SPRINGBORO, Ohio — After buying a unique household pet, one couple is now in a fight with their Home Owner's Association to get to keep her.


What You Need To Know

  • A woman and her husband bought a Vietnamese pot belly pig as a house pet

  • The woman wanted it because she grew up with one in Vietnam

  • The couple is now in a fight with their HOA to keep the pig

Katherine Price has a unique household pet, a two-year-old Vietnamese pot belly pig named Arnold Ziffel. Price had another pig just like Arnold while growing up in Vietnam.

“My mom raised a lot of other animals for food, but specifically the Vietnamese pot belly pig is our pet,” said Price.

After moving into their new home in 2018, Price asked her husband, Richard, if they could buy one.

“The answer is maybe, and then I said okay,” she said. “Then he went there and did research on the HOA to see if everything is okay and he came out and he said ‘certainly, I think we could.’”

He eventually agreed to it as long as she promised to name her Arnold Ziffel after the pig in the show Green Acres.

“I don’t care about the name as long as I have my pet same as when I was little because I really miss that. It’s really difficult when you’re that age to part from your own pet,” she said.

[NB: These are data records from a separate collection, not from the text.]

DFT results

Compound & Symmetry & Method & Remark & E$_{form}$ [eV atom⁻¹] & lab value \\
\hline
AgCuIn4 & I422 & r2SCAN & doubtful: it includes the strain energy of another functional's geometry & 0.00 & - \\
ScNbS$_4$ & P2/m & PBE & doubtful: it includes the strain energy of another functional's geometry & -1.28 & - \\
ordered CdS$_{0.125}$Se$_{0.125}$Te$_{0.75}$ & Pmm2 & AM05 & doubtful: it includes the strain energy of another functional's geometry & -0.44 & - \\
PdPt$_3$Hg$_2$Te$_6$ & P$\bar{3}$m1 & PW91 & - & -0.26 & - \\
PtPdSi2 & Pmn21 & PET-OMAD-S (machine-learned potential) & - & -0.69 & - \\
In$_2$AlPAs$_2$ & P3m1 & MACE-MPA-0 (machine-learned potential) & - & -0.30 & - \\
Cd$_4$Ca$_4$As$_3$PCl$_4$ & P$\bar{6}$m2 & PET-OMat-S+D3(BJ) (machine-learned potential) & - & -1.13 & - \\
rock-salt CsCl & Fm-3m & PBEsol & - & -2.01 & CsCl (Pm-3m): formation enthalpy = -442.9 kJ/mol (compiled standard enthalpy) \\
NaBiTe$_2$ & R$\bar{3}$m & r2SCAN & doubtful: it includes the strain energy of another functional's geometry & -0.65 & - \\
Sn$_3$PbSeS$_3$ & P4/mmm & PBE & - & -0.42 & - \\
ordered CdSn$_{0.5}$Si$_{0.5}$O$_3$ & R3 & AM05 & - & -1.60 & - \\
ZnCd3Te4 & P-43m & PBEsol & - & -0.37 & - \\
NaLiSrGeS$_4$ & I$\bar{4}$ & PBEsol & - & -1.23 & - \\
ordered Mg$_{0.5}$Cd$_{0.5}$ZnGeO$_4$ & Imm2 & MACE-MPA-0 (machine-learned potential) & - & -1.79 & - \\
KAlTe$_2$ & I4/mcm & PBEsol & - & -0.76 & - \\
ordered In$_{0.5}$Al$_{0.5}$N & R$\bar{3}$m & SevenNet-0 (machine-learned potential) & - & -0.38 & - \\
NiCr$_2$Te$_4$ & C2/m & r2SCAN & doubtful: it includes the strain energy of another functional's geometry & -0.33 & - \\
TiSiO4 & P2 & PBEsol & - & -2.93 & - \\
ε-Au$_3$In & - & WC & doubtful: it includes the strain energy of another functional's geometry & -0.13 & - \\
1T-SnS$_2$ & - & optB88-vdW & - & -0.48 & formation enthalpy = -167 kJ/mol (298 K) \\
ScAlN2 & Cm & vdW-DF-cx & doubtful: it includes the strain energy of another functional's geometry & -1.92 & - \\
In$_2$PBr & Pmn2$_1$ & PET-OMat-S+D3(BJ) (machine-learned potential) & - & -0.36 & - \\
orthorhombic ZnGeN$_2$ & Pna2$_1$ & PBE & - & -0.18 & - \\
TaNb5C2N4 & Cm & PBEsol & doubtful: it includes the strain energy of another functional's geometry & -1.14 & - \\
TiSn$_3$S$_4$Se$_4$ & R3m & PBE+rVV10L & doubtful: it includes the strain energy of another functional's geometry & -0.57 & - \\
TiSnSe$_4$O$_{12}$ & P$\bar{1}$ & SevenNet-0 (machine-learned potential) & - & -1.33 & - \\
TiS2 & P-3m1 & PBE+D3(BJ) & - & -1.43 & formation enthalpy = -407 kJ/mol (powder, thermochemical tables of Kubaschewski et al.) \\
ordered In$_{0.5}$Ga$_{0.5}$Sb$_{0.5}$As$_{0.5}$ & R3m & SevenNet-0 (machine-learned potential) & - & -0.20 & - \\
Al$_4$N$_3$As & Amm2 & TPSS & doubtful: it includes the strain energy of another functional's geometry & -0.84 & - \\
B27 TiSi & - & PBEsol & - & -0.85 & formation enthalpy = -39.2 kcal/mol (298 K) \\
ordered Mg$_{0.5}$Cd$_{0.5}$Cu$_2$SiSe$_4$ & Pm & MACE-MPA-0 (machine-learned potential) & - & -0.47 & - \\
HfZr$_2$C$_3$ & Immm & r2SCAN & doubtful: it includes the strain energy of another functional's geometry & -1.10 & - \\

Life with Arnold was going well until one day she received a letter from her housing association about being sued. The HOA claimed Arnold is considered livestock and keeping her would be breaking the rules.

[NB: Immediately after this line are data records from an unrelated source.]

{"formula": "B20 nickel monosilicide", "case": "ε_biax = +0.8% in the (001) plane", "xc": "DFT (PBE)", "cell volume per atom [Å³/atom]": 12, "observed": "unstrained NiSi (Pnma): volume = 12.15 Å³/atom (diffraction)"}
{"formula": "Na2CoGeO4", "sg": "No. 31", "case": "ε_biax = -1% in the (100) plane", "xc": "SevenNet-l3i5 (machine-learned potential)", "cell volume per atom [Å³/atom]": 14, "observed": "unstrained Na2CoGeO4 (Pc): volume = 13.38 Å³/atom (diffraction)"}
{"formula": "La3BiAl2O9", "sg": "No. 123", "xc": "vdW-DF", "remark": "doubtful: it includes the strain energy of another functional's geometry", "ΔEf [eV/atom]": -2.7}
{"formula": "zinc-blende cadmium(II) telluride", "sg": "No. 216", "case": "uniaxial [001] strain of +1.2%", "xc": "rSCAN", "cell volume per atom [Å³/atom]": 35, "observed": "unstrained CdTe (F-43m): volume = 34.01 Å³/atom (diffraction)"}
{"formula": "potassium trifluorocobaltate(II)", "sg": "No. 123", "case": "uniaxial [100] strain of -1%", "xc": "HSEsol", "largest atomic spin magnetic moment [μB]": 2.768, "observed": "unstrained KCoF3 (P4/mmm): ordered moment = 3.33 μB (powder, for Co, neutron diffraction)"}
{"formula": "HfNb2CN2", "sg": "No. 156", "case": "+6.75% shear, axes [1-100] and [0001]", "xc": "DFT (PBE)", "theoretical band gap Eg [eV]": 0.0}
{"formula": "RuCuAl4", "sg": "No. 123", "xc": "DFT (PBE)", "DOS within ~0.2 eV of EF [states/eV per atom]": 0.341}
{"formula": "zirconium disulphide", "sg": "No. 14", "case": "ε_biax = +1.6% in the (010) plane", "xc": "PBE0@PBE", "theoretical band gap Eg [eV]": 2.4, "observed": "unstrained ZrS2 (phase not stated): band gap = 1.68 eV (indirect)"}
{"formula": "ordered Si0.5Ge0.125Sn0.375", "sg": "No. 8", "case": "ε_biax = -4.5% in the (001) plane", "xc": "DFT (LDA)", "DOS within ~0.2 eV of EF [states/eV per atom]": 0.171, "energy difference ΔE with respect to the unstrained lattice [meV/atom]": 39.14, "average in-plane stress (tensile positive) [GPa]": -5.815}
{"formula": "NaCu3O2", "sg": "No. 166", "xc": "WC", "directional harmonic mean hole mass ⟨1/mh*⟩⁻¹ [m₀]": 0.823}
{"formula": "NiAg2", "sg": "No. 71", "xc": "DFT (r2SCAN)", "remark": "doubtful: it includes the strain energy of another functional's geometry", "ΔEf [eV/atom]": 0.3}
{"formula": "wurtzite indium monoarsenide", "case": "ε_biax = -1.5% in the (0001) plane", "xc": "PET-OMAD-S (machine-learned potential)", "energy difference ΔE with respect to the unstrained lattice [meV/atom]": 4.478, "average in-plane stress (tensile positive) [GPa]": -1.716}
{"formula": "MoAg", "sg": "No. 65", "case": "ε_biax = -2.4% in the (100) plane", "xc": "DFT (r2SCAN)", "a-axis lattice constant [Å]": 3.517, "lattice parameter b [Å]": 3.972, "lattice parameter c [Å]": 4.599, "ρ [g/cm^3]": 10.54, "average distance from each atom to its closest neighbor [Å]": 2.653, "minimum first-shell coordination distance d_min of Mo [Å]": 2.653}
{"formula": "K5AuSb2", "sg": "No. 166", "xc": "HSE06@PBE", "theoretical band gap Eg [eV]": 1.4}
{"formula": "IrNi3Si4", "sg": "No. 6", "xc": "DFT (PBE)", "minimum first-shell coordination distance d_min of Ir [Å]": 2.364, "distance from Ir to its farthest first-shell neighbor [Å]": 2.814}
{"formula": "BiIn3O6", "sg": "No. 146", "xc": "MACE-MPA-0 (machine-learned potential)", "Hill-averaged shear modulus GH [GPa]": 50.45, "E_Hill [GPa]": 134.2, "elastic stiffness c11 [GPa]": 224.8, "elastic stiffness c12 [GPa]": 124.0, "elastic stiffness c13 [GPa]": 91.00, "elastic stiffness c33 [GPa]": 158.7}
DFT results

PbZn₃S₄ (#160) by DFT (PBEsol) → hole mass (harmonic mean over directions) 0.603 m_e
Ba₂SrTi₃O₉ (#8), (001)-plane biaxial strain: +1% by DFT (PBE) (remark: doubtful) → hole mass (harmonic mean over directions) 1.614 m_e
CaMg₂Sb₂ (#164) by RPBE → hole mass (harmonic mean over directions) 0.208 m_e, shear modulus (Hill average) 24.92 GPa, Young's modulus (Hill average) 61.23 GPa, elastic constant C11 75.50 GPa, elastic constant C12 25.60 GPa
Al₃P₂As (#44) by DFT (PBEsol) → hole mass (harmonic mean over directions) 0.308 m_e, shear modulus (Hill average) 43.64 GPa, Young's modulus (Hill average) 111.2 GPa, Poisson's ratio (Hill average) 0.274, Vickers hardness (empirical estimate) 6.589 GPa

“They said that with Arnold in their high-end property, that the house will actually go down, in their own opinion,” she said. “But there’s no proof.”

Price said she was hurt when she found the letter. She considers Arnold as a household pet and she made sure to do her research before buying her.

“First I was scared,” she said. “I was like, why are you suing me over my own pet? So I came to my husband and my husband said clearly we didn’t break any rules. We did what the CCR said before we had Arnold.”

The Prices have since gone to court to fight the allegation, and they too have even sued the HOA’s attorney Scott Oxley for harassment.

“The fight is not over, because Arnold is here to stay and nobody can change that,” she said. “Even if I go to whatever court they send me to, I will go there and fight.”

When asked about the lawsuit, Oxley said he personally believes the Price’s accusations are false and were said to damage him.